Bharti Infratel's stock has gained recently on the back of plans by operators, including Reliance Jio, to tap the data market, which will lead to rise in telecom capex.
Analysts expect tenancies to improve, as operators in response to the launch of Reliance Jio service accelerate their data network rollouts. Reliance Jio, according to Bank of America Merrill Lynch analysts, will need about 70,000 towers for the launch, which will have to be enhanced to 100,000 at the end of the first year and 125,000 at the end of the second year of operations. Bharti Infratel, according to analysts, is best-positioned to tap the growing need for augmented and new telecom infrastructure, as it is the dominant operator with 40 per cent of tower assets in India and has the incumbent (top 3) operators as its clients.
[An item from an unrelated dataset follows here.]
# ML estimates for known or invented materials

ML-r2SCAN+rVV10 with HSE06 band edges run on Al3Sc (111)/PbF2 (111) stack finished: electron barrier = 1.86 eV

While currently RJio has about 70 per cent of the tower base from own/Rcom's infrastructure, whether it will go for the lease, or own tower model, and to what extent will decide the incremental revenues for Bharti infratel.
While upside from enhanced tower infrastructure from other players would benefit the company, analysts believe lower tenancies from RJio due to conflict of interest (Bharti Airtel is Infratel's promoter) could limit tenancy growth.
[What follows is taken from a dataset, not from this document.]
Approximate values from a learned model for materials that may not exist (not first-principles results).

compound & symmetry & method & formation energy [eV/atom] \\
\hline
TiP₄O₁₂ & Pbcn & ML-r2SCAN meta-GGA & -2.43 \\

According to analysts at Jefferies, long-term contracts with operators will translate to steady revenue visibility, while margins will improve due to increase in tenancy ratios as well as higher proportion of 3G infrastructure. The average contract life of the long term contracts are 6.2 years with rental escalation clause of 2.5 per cent per annum. Tenancy ratios of the company have increased from 1.87 at the start of CY12 to 2.11 at the end of March 2015. Given that Bharti and Idea are increasing their 3G sites over the last few quarters at a pace of over 20 per cent year-on-year and the need for data ready networks across operators, analysts expect tenancies for Infratel to increase from the current levels to 2.58 in FY18. Higher tenancies disproportionately impact margins with tenancy of one fetching margins of 16.8 while at a ratio of three margins shoot up to 47 per cent. For example, the rise in tenancies between CY12 and March FY15 boosted margins by 800 basis points to 46 per cent. Given the expected increase in tenancies, margins will increase for Bharti Infratel.
While analysts are bullish on the prospects of the company, the run-up in prices (23 per cent since the start of May) means most of the uptick is already reflecting in the stock. The stock, according to Jefferies, is trading at 4.8 times its one year forward book value and 4 times its asset replacement value. Of the 33 analysts tracking the stock, about 55 per cent have a buy with the rest split equally on hold and sell ratings. Given the 12-month target price of Rs 410 and the current stock price at Rs 457, there is little to gain from exposure to the stock now. The stock corrected nearly four per cent in trading, as brokerages cut ratings to hold and reduce due to the valuations. Investors should await a meaningful correction before considering.